Request for Help with Data Filtering in BigTales

Dear colleagues,

I am reaching out for your assistance in configuring data filtering in the BigTales system. I have been grappling with this issue for the past two days and feel like I am at my wit’s end.

Task Description:

I need to establish dependent data filtering based on the following criteria:

  1. By operation type
  2. By counterparty
  3. By client

Requirements:

  1. Dependent Filtering: Selecting one parameter should affect the available options for the subsequent filters.
  2. Summation Post-Filtering: After completing the filtering process, I need to extract the sum of the filtered data.

Approaches I Have Tried:

1. First Approach:

  • Find All Operations:
    • Initially, I attempted to retrieve all operations from the database without applying any filters. This step is necessary to gather the complete dataset for further processing.
  • Filter 1 (Operation Type):
    • For the first filter, I identified all existing operation types and implemented a condition: if the user did not select any specific type, display all types; otherwise, show only the selected type. I stored the list of types in a Join List. Subsequently, I used a query with the condition “is included in” to filter the operations based on the selected type.
  • Subsequent Filters (Counterparty and Client):
    • I applied similar logic for the other filters (counterparty and client). Each time, I updated the Join List with the relevant values and performed a query using the “is included in” condition to ensure that each filter was dependent on the previous one.

2. Second Approach:

  • Find All Operations:
    • Similar to the first approach, I started by retrieving all operations from the database.
  • MAKE ARRAY in BigTables:
    • In BigTables, I created an array and added the word “Not Selected” (to represent all operations) along with the actual operation types. This step ensures that users can see all operations when no specific type is selected.
  • Retrieve Row IDs Based on Selected Type:
    • Next, I searched for all operations based on the selected operation type and extracted the Row IDs of these operations. This step helps in narrowing down the dataset to only those records that match the chosen criteria.
  • Query Using Retrieved Row IDs:
    • Finally, I executed a query using the retrieved Row IDs to fetch the corresponding records. This method allows for more precise filtering but requires additional steps to handle dependencies between filters.

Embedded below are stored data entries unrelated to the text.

In 11.013 1.91 11.456
In 8.662 7.697 11.462
O 10.854 7.427 11.595
O 11.032 3.973 11.732
In 4.502 4.724 11.675
O 2.471 5.74 11.679
O 12.042 10.126 11.847
O 2.033 11.08 11.779
O 0.976 8.074 12.096
In 6.838 10.35 12.147
O 2.558 1.104 12.323
O 0.684 3.369 12.514
Zn 4.118 7.837 12.647
O 8.699 9.453 12.629
O 5.779 0.999 12.82
Zn 11.817 11.904 12.765
In 8.003 4.673 12.859

A periodic cell (HIn48O95Zn24, charge +1), relaxed in r2SCAN:
168
Lattice="13.0111 0 0 0 13.0111 0 0 0 13.0111" pbc="T T T"
O 8.268 2.6 0.006
O 5.017 6.232 0.122
In 12.095 8.109 0.222
In 1.854 9.602 0.202
O 8.078 6.66 0.336
O 5.518 9.049 0.289
O 4.083 3.553 0.404
Zn 1.639 6.336 0.367
In 11.936 4.08 0.587
O 11.177 1.971 0.713
In 1.985 12.779 0.804
Zn 5.826 2.72 0.931
In 2.073 3.089 1.007
O 12.728 6.025 1.028
O 6.705 11.372 1.015
O 2.719 7.933 1.16
Zn 6.782 0.207 1.309
O 9.884 4.569 1.253
O 0.013 12.615 1.345
In 6.409 7.463 1.377
Zn 4.977 10.571 1.395
O 3.082 11.099 1.351
O 10.673 11.119 1.435
O 6.515 4.478 1.585
O 0.327 9.389 1.607
In 9.254 9.568 1.641
O 10.716 8.077 1.74
In 9.364 2.506 1.822
O 2.264 5.08 1.868
In 4.344 5.237 1.976
In 9.504 6.459 1.989
O 2.384 1.354 2.134
O 0.203 3.295 2.258
O 8.392 0.673 2.402
In 12.388 1.339 2.527
O 5.875 1.481 2.609
O 8.025 8 2.683
In 12.397 10.938 2.732
Zn 9.633 12.288 2.671
Zn 0.463 5.251 2.835
Zn 1.524 8.228 2.754
O 5.113 6.969 2.925
O 5.095 10.194 3.291
Zn 2.962 11.139 3.341
In 3.989 1.783 3.39
O 8.953 10.621 3.469
O 10.709 2.264 3.563
O 8.295 3.403 3.595
Zn 6.665 4.538 3.564
O 11.329 12.631 3.554
O 4.673 3.904 3.74
O 0.768 6.893 3.938
In 7.025 10.346 3.935
O 1.042 11.698 3.905
O 9.9 6.138 4.038
O 2.532 9.324 3.997
In 7.407 1.514 4.21
O 3.695 12.828 4.221
In 4.505 8.454 4.341
O 12.121 9.313 4.283
In 10.181 4.045 4.567
O 12.205 4.803 4.577
In 11.724 7.128 4.718
Zn 8.232 7.327 4.673
O 2.532 2.38 4.808
O 12.933 1.413 4.867
O 7.022 5.746 5.088
O 6.647 12.14 5.069
In 1.762 0.403 5.212
In 10.899 0.742 5.23
O 6.879 8.666 5.224
In 0.644 3.394 5.267
In 0.989 10.177 5.378
O 8.886 0.949 5.612
Zn 10.713 9.831 5.552
O 6.407 2.531 5.781
In 3.98 3.802 5.795
In 1.832 6.747 5.83
O 3.916 7.132 5.81
In 4.615 11.88 5.84
O 9.908 8.029 5.944
O 2.062 4.739 6.09
O 4.628 9.86 6.148
O 10.113 11.526 6.224
O 2.358 11.665 6.27
O 9.472 3.607 6.517
In 7.448 4.278 6.536
In 8.173 12.15 6.504
Zn 5.715 6.613 6.619
O 1.647 8.678 6.637
O 12.692 6.922 6.673
O 12.356 10.184 6.829
Zn 6.376 9.344 6.982
O 4.098 2.308 7.238
O 12.697 3.374 7.178
O 5.122 4.864 7.236
O 1.658 1.112 7.347
O 11.039 0.83 7.494
In 3.479 8.75 7.63
In 5.937 1.711 7.774
O 7.619 6.095 7.812
In 9.396 7.165 7.77
Zn 0.029 8.609 7.761
O 4.878 12.633 7.769
In 12.479 5.251 7.851
O 7.397 10.676 7.902
In 11.411 11.675 7.912
In 9.206 1.98 7.956
O 7.693 0.458 8.052
O 5.425 8.048 8.072
In 12.874 1.556 8.195
In 2.429 12.26 8.261
O 7.451 3.218 8.485
O 10.576 5.66 8.539
O 2.571 6.896 8.512
Zn 3.795 5.36 8.631
Zn 2.905 2.194 8.66
O 2.881 10.338 8.902
O 0.247 12.239 8.865
In 6.297 12.087 9.245
O 9.527 8.406 9.45
Zn 8.516 10.055 9.417
In 7.062 5.018 9.582
O 0.034 8.93 9.632
O 10.414 11.07 9.602
O 3.032 3.806 9.745
O 2.819 0.586 9.853
O 0.05 5.67 9.857
O 5.887 1.134 9.961
O 5.191 5.888 10.028
Zn 5.373 7.86 10.021
O 0.073 2.31 10.098
O 9.448 1.473 10.242
In 1.63 7.372 10.322
Zn 11.175 9.046 10.418
In 10.843 5.616 10.586
O 6.952 8.778 10.64
In 0.198 11 10.563
O 7.824 11.566 10.604
In 1.186 4.122 10.727
Zn 3.534 10.369 10.693
Zn 9.575 12.42 10.76
O 8.627 5.647 10.883
O 3.601 8.417 10.926
Zn 1.218 0.931 11.047
O 5.07 11.508 11.028
In 7.414 1.896 11.222
In 4.384 0.536 11.383
O 6.474 3.865 11.355
O 12.522 0.03 11.526
In 11.284 1.818 11.523
In 8.609 7.735 11.509
O 11.1 3.907 11.635
In 4.405 4.771 11.663
O 2.411 5.681 11.655
O 10.797 7.411 11.657
O 1.941 11.096 11.77
O 11.94 10.11 11.986
In 6.81 10.398 12.116
O 0.898 7.958 12.185
H 10.009 12.736 12.301
O 2.635 1.105 12.41
O 0.676 3.313 12.54
O 5.96 1.123 12.726
Zn 4.066 7.833 12.699
O 8.628 9.464 12.708
In 7.921 4.651 12.835
Zn 11.54 11.895 12.893

A periodic cell (HIn48O95Zn24, charge +1), relaxed in HSE06:
168
Lattice="13.0111 0 0 0 13.0111 0 0 0 13.0111" pbc="T T T"
O 5.011 6.244 0.143
In 12.088 8.107 0.208
In 1.818 9.621 0.206
O 8.064 6.647 0.345
O 5.531 9.045 0.308
O 4.052 3.589 0.394
Zn 1.639 6.349 0.371
In 11.952 4.083 0.575
O 11.185 1.985 0.707
Zn 5.753 2.72 0.942
O 6.618 11.435 0.902
In 2.005 12.825 0.855
In 2.069 3.138 1.036
O 12.732 6.02 1.025
O 2.689 7.967 1.157
Zn 6.795 0.238 1.273
O 9.913 4.582 1.253
In 6.416 7.478 1.391
Zn 4.966 10.581 1.39
O 3.055 11.116 1.353
O 0.043 12.656 1.389
O 10.682 11.13 1.458
O 6.49 4.458 1.586
O 0.297 9.419 1.605
In 9.267 9.57 1.633
O 10.703 8.072 1.7
In 9.376 2.535 1.786
O 2.272 5.106 1.892
In 4.345 5.248 1.985
In 9.512 6.456 1.984
O 2.463 1.411 2.112
O 0.203 3.295 2.249
O 8.404 0.717 2.334
In 12.365 1.359 2.521
O 5.872 1.481 2.626
O 8.044 7.965 2.686
Zn 9.614 12.309 2.692
Zn 0.446 5.259 2.837
Zn 1.475 8.254 2.753
In 12.39 10.966 2.754
O 5.116 6.968 2.926
O 5.114 10.141 3.267
Zn 2.943 11.15 3.343
In 4.003 1.774 3.436
O 8.865 10.642 3.383
O 10.712 2.291 3.55
O 8.317 3.432 3.567
Zn 6.655 4.53 3.571
O 11.319 12.653 3.566
O 4.664 3.899 3.755
O 0.742 6.902 3.944
O 1.028 11.706 3.934
O 9.931 6.137 4.032
O 2.509 9.337 3.986
In 7.006 10.291 3.993
In 7.438 1.561 4.159
O 3.687 12.819 4.243
In 4.454 8.452 4.314
O 12.122 9.317 4.304
In 10.185 4.053 4.562
O 12.209 4.785 4.593
Zn 8.246 7.297 4.673
O 2.529 2.366 4.828
In 11.729 7.117 4.754
O 12.934 1.432 4.88
O 7.045 5.716 5.103
O 6.616 12.039 5.117
In 1.754 0.406 5.231
In 10.902 0.8 5.215
In 0.644 3.395 5.295
O 6.923 8.634 5.272
O 8.882 0.817 5.438
In 0.989 10.182 5.386
Zn 10.75 9.794 5.625
O 6.456 2.521 5.772
In 3.97 3.811 5.802
In 1.823 6.746 5.81
O 3.898 7.132 5.778
In 4.602 11.863 5.864
O 9.954 7.979 5.987
O 2.067 4.748 6.053
O 4.621 9.84 6.123
O 10.08 11.451 6.298
O 2.353 11.676 6.282
O 9.462 3.522 6.497
In 8.168 12.146 6.489
In 7.459 4.26 6.551
Zn 5.709 6.611 6.582
O 1.657 8.671 6.614
O 12.717 6.908 6.689
O 12.392 10.206 6.852
Zn 6.365 9.354 6.996
O 4.128 2.322 7.234
O 12.731 3.404 7.212
O 5.107 4.88 7.218
O 1.631 1.098 7.356
O 11.041 0.845 7.471
In 3.481 8.735 7.61
In 5.96 1.691 7.743
O 4.953 12.659 7.741
O 7.647 6.062 7.824
In 9.4 7.141 7.801
Zn 0.065 8.618 7.768
In 12.5 5.27 7.891
O 7.391 10.684 7.913
In 11.409 11.689 7.912
O 7.745 0.486 8.013
In 9.222 2 8.044
O 5.415 8.034 8.057
In 12.863 1.58 8.196
In 2.366 12.24 8.274
O 7.447 3.225 8.499
O 2.567 6.915 8.53
Zn 2.921 2.178 8.644
Zn 3.783 5.358 8.633
O 10.593 5.65 8.56
O 2.927 10.342 8.855
O 0.231 12.226 8.893
In 6.318 12.088 9.236
O 9.523 8.405 9.448
Zn 8.553 10.077 9.393
In 7.054 5.021 9.587
O 0.038 8.925 9.639
O 10.434 11.084 9.602
O 2.987 3.806 9.713
O 2.836 0.568 9.825
O 0.056 5.662 9.881
O 5.923 1.12 9.955
O 5.187 5.875 10.028
Zn 5.363 7.852 10.01
O 0.077 2.283 10.106
O 9.466 1.498 10.237
In 1.646 7.367 10.344
Zn 11.182 9.007 10.413
In 10.821 5.597 10.604
In 0.159 10.986 10.578
O 7.83 11.554 10.595
In 1.184 4.112 10.733
O 6.942 8.746 10.665
Zn 3.519 10.357 10.667
Zn 9.57 12.424 10.755
O 8.614 5.65 10.887
O 3.604 8.411 10.938
Zn 1.231 0.896 11.039
O 5.072 11.499 10.981
In 7.391 1.931 11.228
In 4.404 0.505 11.357
O 6.455 3.887 11.36
O 12.521 0.019 11.548
In 11.297 1.808 11.532
In 8.599 7.731 11.522
O 11.152 3.897 11.622
In 4.402 4.81 11.681
O 2.41 5.681 11.658
O 10.783 7.391 11.655
O 1.92 11.037 11.727
O 11.912 10.095 11.988
In 6.802 10.384 12.094
O 0.885 7.962 12.188
H 10.01 12.788 12.295
O 2.662 1.024 12.383
O 0.706 3.315 12.547
O 5.947 1.174 12.707
Zn 4.066 7.858 12.727
O 8.602 9.448 12.727
In 7.873 4.661 12.841
Zn 11.533 11.886 12.905
O 8.317 2.643 12.961

A periodic cell (HIn48O95Zn24, charge +1), relaxed in r2SCAN:
168
Lattice="13.0111 0 0 0 13.0111 0 0 0 13.0111" pbc="T T T"
O 4.942 6.211 0.118
In 1.781 9.613 0.157
O 7.914 2.65 0.317
O 8.064 6.654 0.303
In 12.076 8.053 0.259
Zn 1.622 6.346 0.373
O 5.432 8.985 0.436
O 4.11 3.516 0.475
In 11.892 4.12 0.634
O 11.145 1.932 0.681
Zn 5.911 2.742 1.004
In 2.048 3.147 0.994
In 2.048 12.832 0.961
O 12.718 6.053 1.075
O 2.658 7.964 1.124
O 9.857 4.559 1.271
O 3.045 11.074 1.345
O 6.767 11.245 1.251
Zn 6.716 0.131 1.417
In 6.372 7.323 1.411
O 10.636 11.173 1.375
O 0.057 12.61 1.379
Zn 4.931 10.524 1.491
O 0.298 9.402 1.607
In 9.233 9.575 1.599
O 6.464 4.699 1.685
O 10.682 8.094 1.737
In 9.329 2.478 1.837
O 2.244 5.106 1.888
In 4.314 5.238 2.045
In 9.465 6.472 1.958
O 2.34 1.459 2.194
O 0.174 3.35 2.22
O 8.374 0.634 2.45
In 12.428 1.382 2.475
O 5.864 1.507 2.652
O 7.992 7.992 2.654
Zn 9.611 12.262 2.68
Zn 1.557 8.24 2.758
In 12.378 10.927 2.753
Zn 0.459 5.29 2.887
O 5.005 7.03 2.953
In 3.978 1.851 3.424
O 5.044 10.328 3.403
Zn 2.928 11.136 3.372
O 10.723 2.316 3.497
O 9.084 10.521 3.519
O 11.318 12.621 3.519
O 8.276 3.394 3.621
Zn 6.659 4.546 3.627
O 4.662 3.92 3.824
In 7.069 10.445 3.832
O 1.02 11.7 3.939
O 9.93 6.184 3.983
O 0.793 6.951 3.992
O 2.517 9.333 4.043
O 3.642 12.87 4.191
In 7.39 1.487 4.267
O 12.022 9.346 4.274
In 4.549 8.516 4.383
In 10.199 4.127 4.457
O 12.246 4.829 4.568
O 12.999 1.489 4.689
In 11.722 7.184 4.725
Zn 8.222 7.371 4.661
O 2.572 2.387 4.923
O 6.758 12.255 4.911
In 10.922 0.845 5.075
O 7.004 5.814 5.112
O 6.9 8.771 5.157
In 1.736 0.433 5.262
In 0.662 3.418 5.333
Zn 10.4 9.88 5.274
In 0.97 10.184 5.4
O 8.921 1.009 5.67
In 4.692 11.934 5.72
O 6.437 2.55 5.853
In 4.008 3.708 5.922
In 1.858 6.786 5.911
O 3.924 7.226 5.877
O 9.854 8.005 5.918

Performance Issues with Large Datasets:

While both approaches work well for smaller datasets (up to 10,000 rows), they encounter significant performance issues as the dataset size increases:

  • Up to 10,000 rows: Works perfectly fine.
  • Around 500,000 rows: Starts showing noticeable performance degradation.
  • 7 million rows: The methods fail completely due to excessive computational demands.

Specific Problems Encountered:

  1. Join List Limitations:
  • I am unable to determine if there are limitations on the number of tokens or entries that can be stored in a Joined List. As the dataset grows, it becomes increasingly difficult to manage large lists efficiently.
  1. Split Text Performance:
  • The Split Text function also starts to perform poorly with larger datasets, leading to delays and potential timeouts.
  1. Calculated Columns:
  • Calculated columns begin to hang or become unresponsive as the number of rows increases. This significantly impacts the usability and reliability of the filtering process.